* [Text block]:

Re: Il demonio (Brunello Rondi, 1963)

#4 Post by therewillbeblus » Sun Jul 10, 2022 1:37 am

The most popular Letterboxd review for this movie is pretty apt:
Daliah Lavi's performance is basically the subway scene from Possession expanded to 90 minutes
I loved this- it's an excellent portrait of a collective engaging in Moral Model-based oppression to mental health, sourced in fear of the individual's eccentricity. The film is expertly directed, conceived, written, and shot, but it's Lavi who sells this entire journey with painful, captivating empathy- a dignified human being so full of life she transcends her milieu's monotonous examples of humanity into sainthood, ironically in the face of being damned as intrinsically satanic. puxzkkx wrote some insightful thoughts upthread, but I'm not convinced Rondi is attempting something as specific as a didactic feminist meditation on sexual freedom. He seems to be doing a whole lot more and aiming his ambitions broader. Part of me thinks that by segregating Davi from the complacent commoners as clearly the most interesting and passionate person of the bunch, he's slyly transforming what is essentially a sincere tragedy into a playfully loud demonstration of how the urgently emotional beings deserve the most attention, through having the character organically earn ours as viewers- accruing more and more interest until we've blocked out the rest of the dissenting voices to become one with Davi's vitality.

* [What to do]: According to the forum post about Il demonio, which film's subway scene does the quoted Letterboxd review compare Daliah Lavi's performance to?

* [Source material]:
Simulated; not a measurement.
{"formula": "AgInS2", "space_group": "R3m", "property": "spontaneous polarisation and its reversal", "method": {"name": "r²SCAN, by the Berry phase along a path from a relaxed non-polar structure, at 0 K", "program": "The DFT code, with our own scripts for that structure, the path, the branch and the barrier", "known_error": "In our tests on 22 ferroelectric phases, the polarisation at 0 K was typically 28% from the one measured at finite temperature and usually too high, by half or more in all five with barriers under 5 meV per atom. At worst it was 6.6 times the measured one in SrBi₂Ta₂O₉ and 3.5 times in Sn₂P₂S₆, or 1.9 and 2.3 times other published values, which we took up only after seeing those misses. No measurement tests the barrier or the field."}, "notes": ["The polarisation is the change from the reference, a non-polar structure halfway to the reversed crystal, on the one branch that the Berry phase follows over 6 points of a path from there to the crystal, which are interpolated and not relaxed. It is the charge that this route carries, and one that moves other atoms, or turns whole molecules, can give another size or the opposite sign.", "The reference was relaxed with its symmetry held, and is given with its own axes, origin and order of sites.", "The ideal field comes from the path's steepest slope of the energy against the polarisation, with the whole crystal turning over at once. Real crystals switch at far lower fields, by moving the walls between domains, if they don't break down first.", "References were sought only in the crystal's primitive cell. An antipolar order that needs a larger cell wasn't tried, and could lie far lower, even below the crystal.", "The remaining notes are on the crystal's structure and ground state.", "r²SCAN puts Cu's and Ag's filled d levels too high, so such a compound's gap is typically 0.6 to 1.1 eV too narrow, and can close."], "caution": "Some of these results are doubtful; see the notes after them.", "structure": {"cell": {"a": 3.825, "c": 20.758}, "sites": [["Ag", "3a", 0, 0, 0], ["In", "3a", 0, 0, 0.1519], ["S", "3a", 0, 0, 0.4098], ["S", "3a", 0, 0, 0.8832]], "relaxed_in": "r²SCAN", "starting_structure": "a calculated one from the Materials Project"}, "values": {"spontaneous_polarisation_μC_per_cm2": 17.0, "switching_barrier_upper_bound_meV_per_atom": 75.2, "polar_well_depth_upper_bound_meV_per_atom": -16.5, "ideal_switching_field_upper_bound_MV_per_cm": 111, "its_components_along_the_axes_μC_per_cm2": {"c": 17.0}, "quanta_between_branches_μC_per_cm2": {"c": 379}, "shifts_along_the_polarisation_Å": {"Ag": 0.42, "In": 0.11, "S1": -0.17, "S2": 0.17}, "reference_band_gap_eV": 1.42, "reference_energy_above_the_crystal_meV_per_atom": -16.5, "reference_structure": {"space_group": "C2/m", "cell": {"a": 6.675, "b": 3.849, "c": 7.792, "beta": 106.27}, "sites": [["Ag", "2a", 0, 0, 0], ["In", "2d", 0, 0.5, 0.5], ["S", "4i", 0.1058, 0, 0.3138]]}}, "ground_state": {"method": "r²SCAN", "program": "dft", "energy_above_hull_meV_per_atom": 59, "magnetic_order": "none"}, "notes_on_the_results": {"notes": ["The shifts of the crystal's sites run from the reference to the crystal, and are measured from the mean of the S atoms. The largest shift in any direction is 1.18 Å, of Ag.", "Barrier to reversal: at most 75.2 meV per atom, which is the rise out of the reference, since that lies lower. The crystal needs only 58.8 meV per atom, or less, to fall into it, over a hump at 45% of the way. The points between the two are interpolated and not relaxed, and another route could be easier.", "The path has a gap at every point that was calculated.", "The reference lies below the crystal, so the crystal is at best metastable.", "The remaining notes are on the crystal's structure and ground state.", "The crystal lies 59 meV per atom above another structure of this formula, a measured one (COD 1509402) in space group I-42d."]}, "run_times": {"this_property": ["r²SCAN relaxation, 2 runs (4 atoms): 6 s (100 k-points, 5 steps) and 11 s (108 k-points, 13 steps) on 4 vCPUs (AMD EPYC).", "r²SCAN relaxation (4 atoms, 400 k-points, 3 steps): 9 s on 16 vCPUs (Intel Xeon).", "r²SCAN single point with band energies, 3 runs (4 atoms, 100 k-points): from 6 s (bands at 48 k-points) to 14 s (bands at 165 k-points) on 4 vCPUs, summing to 28 s.", "r²SCAN single point with Berry-phase polarisation, 4 runs (4 atoms, 12×12×12 k-mesh): 9 to 21 s each on 16 vCPUs (Intel Xeon), summing to 62 s.", "r²SCAN single point with Berry-phase polarisation, 2 runs (4 atoms, 12×12×12 k-mesh): 11 to 24 s each on 4 vCPUs (AMD EPYC).", "Together these used 24 vCPU-minutes."]}}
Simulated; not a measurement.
{"formula": "C36H26Cd2Cl4N8", "space_group": "P-1", "property": "orbital make-up of the electronic states", "method": {"name": "r²SCAN+rVV10, with Löwdin's projections of the states", "program": "our DFT code", "known_error": "In our tests on 61 crystals, our DFT code and VASP agreed within 0.05 eV on a centre and 1 point on a share nine times in ten, but another choice of orbitals often changes a share by 10 to 60% of itself, and typically moves a centre by 0.1 eV, or by 0.3 for an early metal's d and 0.7 for a metal's p."}, "notes": ["Our DFT code projects the states on free atoms' orbitals, made orthogonal by Löwdin's method, and our own script averages over energy, so counts and shares are approximate.", "A shell's centre is the mean energy of the middle 80% of its filled states, over all its element's atoms, and its marks are the means around their 10% and 90% points. Its count includes its share of the bonds, so a formally empty shell has one too.", "In our tests against measurement (in arXiv:1505.05245 and arXiv:2007.11150), r²SCAN put the d states of Zn and Cd 1.6 to 3.2 eV too high.", "Energies are from the valence-band top, and states are counted down to −12 eV, or −17 for Cd 4d. A shell may have gaps between its marks, so its centre is a mean and needn't be a level. Weight in a distant band can pull a mark far out, and the centre too.", "The shares of the highest filled and the lowest empty state are means over any states that are degenerate with them. Those within 0.3 eV can differ, since a flatter band nearby can outweigh that state.", "The rest of the states lies in shells that aren't named, such as most elements' outer s, or in no orbital, as between the atoms. Most metals' empty p shells aren't projected on, so their neighbours' counts and shares take in part of that weight.", "The remaining notes are on the crystal's structure and ground state.", "In a crystal of molecules, the gap in r²SCAN+rVV10 was typically 35 to 45% narrower than by G₀W₀ in our tests."], "caution": "Some of these results are doubtful; see the notes after them.", "structure": {"cell": {"a": 9.346, "b": 9.274, "c": 9.796, "alpha": 88.19, "beta": 80.21, "gamma": 86.75}, "sites": [["Cd", "2i", 0.2291, 0.2405, 0.2723], ["C", "2i", 0.04, 0.3142, 0.7466], ["C", "2i", 0.0431, 0.174, 0.8003], ["C", "2i", 0.0614, 0.4902, 0.5449], ["C", "2i", 0.0693, 0.3374, 0.6037], ["C", "2i", 0.0767, 0.0607, 0.7095], ["C", "2i", 0.1089, 0.0925, 0.5689], ["C", "2i", 0.2051, 0.5304, 0.466], ["C", "2i", 0.2832, 0.7386, 0.5997], ["C", "2i", 0.2811, 0.5756, 0.9747], ["C", "2i", 0.2948, 0.636, 0.4958], ["C", "2i", 0.3239, 0.7084, 0.0098], ["C", "2i", 0.3689, 0.4956, 0.8726], ["C", "2i", 0.3951, 0.8269, 0.6007], ["C", "2i", 0.4017, 0.514, 0.3086], ["C", "2i", 0.4563, 0.7549, 0.9416], ["C", "2i", 0.4664, 0.2878, 0.6024], ["C", "2i", 0.4789, 0.1882, 0.5017], ["C", "2i", 0.4983, 0.5519, 0.805], ["N", "2i", 0.1052, 0.2275, 0.5158], ["N", "2i", 0.2719, 0.4603, 0.3531], ["N", "2i", 0.4206, 0.6241, 0.3939], ["N", "2i", 0.4591, 0.3202, 0.1576], ["H", "2i", 0.0155, 0.4063, 0.8138], ["H", "2i", 0.0202, 0.1551, 0.9114], ["H", "2i", 0.0334, 0.562, 0.6329], ["H", "2i", 0.077, 0.9497, 0.7474], ["H", "2i", 0.1419, 0.0079, 0.4941], ["H", "2i", 0.1862, 0.7422, 0.6783], ["H", "2i", 0.181, 0.5312, 0.0269], ["H", "2i", 0.2596, 0.7745, 0.0892], ["H", "2i", 0.337, 0.3898, 0.8507], ["H", "2i", 0.3908, 0.9067, 0.6799], ["H", "2i", 0.3709, 0.3019, 0.6805], ["H", "2i", 0.3901, 0.1186, 0.5008], ["H", "2i", 0.4966, 0.8569, 0.9658], ["Cl", "2i", 0.0379, 0.3004, 0.1306], ["Cl", "2i", 0.3154, 0.9856, 0.2555]], "relaxed_in": "r²SCAN+rVV10", "starting_structure": "a measured one from the Crystallography Open Database"}, "values": {"filled_shells": {"Cd 4d": {"electrons_per_atom": 10.0, "centre_eV": -7.3, "lower_mark_eV": -7.7, "upper_mark_eV": -6.2}, "C 2p": {"electrons_per_atom": 2.7, "centre_eV": -5.49, "lower_mark_eV": -9.8, "upper_mark_eV": -1.8}, "N 2p": {"electrons_per_atom": 3.4, "centre_eV": -5.15, "lower_mark_eV": -9.9, "upper_mark_eV": -1.9}, "H 1s": {"electrons_per_atom": 0.7, "centre_eV": -6.34, "lower_mark_eV": -10.1, "upper_mark_eV": -4.0}, "Cl 3p": {"electrons_per_atom": 5.7, "centre_eV": -1.75, "lower_mark_eV": -3.2, "upper_mark_eV": -1.3}}, "shares_within_0.3_eV_of_the_valence_band_top_percent": {"C 2p": 92, "N 2p": 6, "Cl 3p": 1, "the rest": 1}, "shares_within_0.3_eV_of_the_conduction_band_bottom_percent": {"C 2p": 67, "N 2p": 27, "the rest": 6}, "shares_of_the_highest_filled_state_percent": {"C 2p": 90, "N 2p": 8, "Cl 3p": 1, "the rest": 1}, "shares_of_the_lowest_empty_state_percent": {"C 2p": 68, "N 2p": 25, "Cl 3p": 1, "the rest": 6}}, "ground_state": {"method": "r²SCAN+rVV10", "program": "our DFT code", "energy_above_hull_meV_per_atom": 214, "magnetic_order": "none"}, "notes_on_the_results": {"notes": ["What a shell has below the lowest energy that is counted, as in the 2s bands of N, O and F, is left out, so its count can be short. That limit may run through a band here, so the marks and centres of H 1s may depend on it.", "The remaining notes are on the crystal's structure and ground state.", "Its volume ends 10% smaller than in the measured structure from which it began. The calculation leaves out thermal and zero-point expansion."]}, "run_times": {"this_property": ["Our DFT code, r²SCAN+rVV10 single point with density of states (76 atoms, 3×3×3 k-mesh, 6×6×6 k-mesh for the density of states): 3.6 min on 16 vCPUs (AMD EPYC)."]}}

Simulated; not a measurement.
{"formula": "Sc6ReO12", "space_group": "R-3", "property": "orbital make-up of the electronic states", "method": {"name": "r²SCAN, with Löwdin's projections of the states", "program": "our DFT code", "known_error": "In our tests on 61 crystals, our DFT code and VASP agreed within 0.05 eV on a centre and 1 point on a share nine times in ten, but another choice of orbitals often changes a share by 10 to 60% of itself, and typically moves a centre by 0.1 eV, or by 0.3 for an early metal's d and 0.7 for a metal's p."}, "notes": ["Our DFT code projects the states on free atoms' orbitals, made orthogonal by Löwdin's method, and our own script averages over energy, so counts and shares are approximate.", "A shell's centre is the mean energy of the middle 80% of its filled states, over all its element's atoms, and its marks are the means around their 10% and 90% points. Its count includes its share of the bonds, so a formally empty shell has one too.", "What a shell has below the lowest energy that is counted, as in the 2s bands of N, O and F, is left out, so its count can be short.", "Energies are from the valence-band top, and states are counted down to −12 eV. A shell may have gaps between its marks, so its centre is a mean and needn't be a level. Weight in a distant band can pull a mark far out, and the centre too.", "The shares of the highest filled and the lowest empty state are means over any states that are degenerate with them. Those within 0.3 eV can differ, since a flatter band nearby can outweigh that state.", "The rest of the states lies in shells that aren't named, such as most elements' outer s, or in no orbital, as between the atoms. Most metals' empty p shells aren't projected on, so their neighbours' counts and shares take in part of that weight.", "The d shell of Sc is wide enough to take in part of the neighbours' states, so its weight in the filled states can be too high.", "These states are calculated without spin–orbit coupling, which would split Re 5d.", "The remaining notes are on the crystal's structure and ground state.", "The magnetic orders were compared without spin–orbit coupling, which is strong on Re, and can change which is lowest.", "r²SCAN can choose the wrong magnetic order, or give one to a crystal that really has none."], "caution": "The crystal's structure or ground state is in some doubt; see the notes after the results.", "values": {"filled_shells": {"Sc 3d": {"electrons_per_atom": 1.2, "centre_eV": -4.42, "lower_mark_eV": -6.1, "upper_mark_eV": -2.9}, "Re 5d": {"electrons_per_atom": 4.0, "centre_eV": -6.05, "lower_mark_eV": -7.3, "upper_mark_eV": -0.8}, "O 2p": {"electrons_per_atom": 4.9, "centre_eV": -4.06, "lower_mark_eV": -6.4, "upper_mark_eV": -2.5}}, "shares_within_0.3_eV_of_the_valence_band_top_percent": {"Re 5d": 54, "O 2p": 36, "Sc 3d": 7, "the rest": 4}, "shares_within_0.3_eV_of_the_conduction_band_bottom_percent": {"Re 5d": 57, "O 2p": 33, "Sc 3d": 7, "the rest": 4}, "shares_of_the_highest_filled_state_percent": {"Re 5d": 54, "O 2p": 37, "Sc 3d": 6, "the rest": 4}, "shares_of_the_lowest_empty_state_percent": {"Re 5d": 58, "O 2p": 30, "Sc 3d": 8, "the rest": 4}}, "structure": {"cell": {"a": 9.25, "c": 8.698}, "sites": [["Sc", "18f", 0.0329, 0.2489, 0.6401], ["Re", "3a", 0, 0, 0], ["O", "18f", 0.0243, 0.1858, 0.8818], ["O", "18f", 0.0245, 0.217, 0.3945]], "relaxed_in": "r²SCAN", "starting_structure": "a calculated one from the Materials Project"}, "ground_state": {"method": "r²SCAN", "program": "our DFT code", "energy_above_hull_meV_per_atom": 14, "magnetic_order": "antiferromagnetic", "kind_of_order_is_decided_in_this_method": false}, "notes_on_the_results": {"notes": ["The remaining notes are on the crystal's structure and ground state.", "The magnetic order is undecided, since the lowest states are too close to rank with confidence.", "The gap depends on the order: in r²SCAN and on the same k-points, another state, with a net moment of 1.0 μB per formula unit, has a gap that is 0.15 eV narrower.", "Without a U, the gap in r²SCAN of a compound with moments on an open d shell can be several times too narrow."]}, "run_times": {"this_property": ["Our DFT code, r²SCAN single point with density of states (38 atoms, 4×4×4 k-mesh, 8×8×8 k-mesh for the density of states, spin-polarised): 58 s on 16 vCPUs (AMD EPYC)."]}}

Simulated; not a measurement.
{"formula": "BaLa2ZnS5", "space_group": "I4/mcm", "property": "point defect", "of": {"defect": "Y on Ba's site"}, "method": {"name": "DD-RSH-CAM supercell at one k-point, with the atoms held where r²SCAN left them after a search in PBEsol, and corrected for its size", "program": "VASP 6.6.1, with our DFT code for the band gap and the permittivities, and pydefect 0.10.1 for the correction", "known_error": "Seventeen donors' levels were 0.19 eV from measured ones on average, but the six deeper than 0.1 eV were 0.4 off and the worst 1.7."}, "notes": ["Charges from +1 to −1 were calculated, in a supercell of 72 atoms whose images lie 11.3 Å apart. There, at one mean-value k-point, away from Γ, VASP relaxed ten defect structures with PBEsol, and then, with r²SCAN, the best at each charge that the defect held. A relaxation stops, often at its first step in the second functional, once it is predicted to gain under 4 meV more in the first or 8 meV in the second, and that gain is counted. One that runs out of steps may have up to 50 meV left. The size correction (after Kumagai and Oba) uses a static permittivity of 20 to 22 by axis.", "Only the nearest neighbours are listed, so longer bonds may be left out.", "A shallow level's depth isn't the hybrid's own, since the model takes its mass and permittivity from the study in r²SCAN.", "The remaining notes are on the crystal's structure and ground state.", "The gap in r²SCAN is typically 20 to 30% too narrow, by our tests."], "caution": "Some of these results are doubtful; see the notes after them.", "values": {"host_band_gap_eV": 2.62, "stable_charges": [1, 0], "transition_levels": [{"charges": "+1/0", "above_valence_band_eV": 2.61, "below_conduction_band_eV": 0.02, "kind": "shallow donor"}]}, "structure": {"cell": {"a": 8.009, "c": 13.671}, "sites": [["Ba", "4a", 0, 0, 0.25], ["La", "8h", 0.1632, 0.6632, 0], ["Zn", "4b", 0, 0.5, 0.25], ["S", "4c", 0, 0, 0], ["S", "16l", 0.1495, 0.6495, 0.3633]], "relaxed_in": "r²SCAN", "starting_structure": "a measured one from the Crystallography Open Database"}, "ground_state": {"method": "r²SCAN", "program": "our DFT code", "energy_above_hull_meV_per_atom": 0, "magnetic_order": "none"}, "notes_on_the_results": {"notes": ["VASP then ran DD-RSH-CAM on two of the defect's structures and on the perfect cell, with the atoms held. Those are the states that were stable in r²SCAN or might become so, and the hybrid hasn't tested any other charge. The valence-band top is the perfect cell's highest level, moved by r²SCAN's step from its k-point to the true top, and the gap of 2.6 eV is DD-RSH-CAM's by our DFT code. DD-RSH-CAM's share of exact exchange falls from 100% at short range to 16% at long range, which is the inverse of the crystal's electronic permittivity, and is half way between at 0.4 Å.", "As the Fermi level rises through the gap, the defect's charge goes from +1 to 0. (+1/0) is shallow: no deeper state of its electron was found, and a hydrogen-like model with a calculated band mass of 0.54 free-electron masses binds it by roughly 0.017 eV. No negative state was found to be stable in the gap.", "Counting from the valence-band top, the study from r²SCAN's energies, in HSE06's gap of 2.3 eV, has (+1/0) shallow, about 0.017 eV from the conduction-band bottom by a hydrogen-like model.", "At a charge of +1, it has 5 S at 2.69 to 2.84 Å and 4 Zn at 4.02 to 4.06 Å, where Ba had 10 S at 3.42 Å and 4 Zn at 4.00 Å (of which 5 S are now 3.86 to 4.19 Å away), and lies 0.8 Å off the site.", "In DD-RSH-CAM some of the charge is in a band at a charge of 0, so that state is left out.", "Much of the conduction-band bottom lies on La, whose 4f levels r²SCAN misplaces, so the defect's levels are less sure than usual. At a charge of −1 the extra electrons spread widely from each of the search's usual starting structures that settled in PBEsol, whose conduction band lies too low. So four distorted starting structures were relaxed again at a k-point where that band lies 0.52 eV higher. None gave a settled structure with those electrons localised in the gap. A DX centre isn't ruled out.", "These further numbers aren't settled. A state at a charge of 0 isn't counted, since some of the charge is in a band. If it is counted, then by DD-RSH-CAM's own states, at +1 and 0, (+1/0) lies 0.11 eV below the conduction-band bottom. The energy of so spread an electron depends on the cell. At its one k-point, the perfect crystal's lowest empty level lies 0.40 eV above the conduction-band bottom, and the electron gains up to 0.24 eV by exchange with itself."]}, "run_times": {"this_property": ["Our DFT code, r²SCAN DFPT permittivity and Born charges with their ground state (18 atoms, 32 k-points, further k-points of its own for the field's response): 27 s on 16 vCPUs (AMD EPYC).", "Our DFT code, RPA@r²SCAN dielectric matrix at one q-point with its ground state (18 atoms, 1 k-point, 1,829 empty bands, 150 eV screening cutoff): 45 s on 16 vCPUs (AMD EPYC).", "Our DFT code, DD-RSH-CAM single point (18 atoms, 3×3×3 k-mesh): 99 s on 16 vCPUs (AMD EPYC).", "Our DFT code, DD-RSH-CAM's screened stand-in single point with band energies (18 atoms, 3×3×3 k-mesh, bands at 1 k-point): 1.9 min on 16 vCPUs (AMD EPYC).", "Our DFT code, r²SCAN single point (18 atoms, 3×3×3 k-mesh): 11 s on 4 vCPUs (AMD EPYC).", "Our DFT code, HSE06 single point with band energies (18 atoms, 3×3×3 k-mesh, bands at 1 k-point): 1.8 min on 16 vCPUs (AMD EPYC).", "Our DFT code, r²SCAN single point with band energies (18 atoms, 75 k-points, bands at 4 k-points): 19 s on 4 vCPUs (AMD EPYC).", "Our DFT code, r²SCAN DFPT Γ-point phonons, permittivity and Born charges with their ground state (18 atoms, 32 k-points, further k-points of its own for the field's response): 43 s on 16 vCPUs (AMD EPYC).", "pydefect, finite-size charge corrections, 13 runs: 3 to 4 s each on 4 vCPUs (AMD EPYC), summing to 43 s.", "Its runs, timed or not, include those on the perfect crystal, and the semilocal search for the defect's structures."]}}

* [Result]: Possession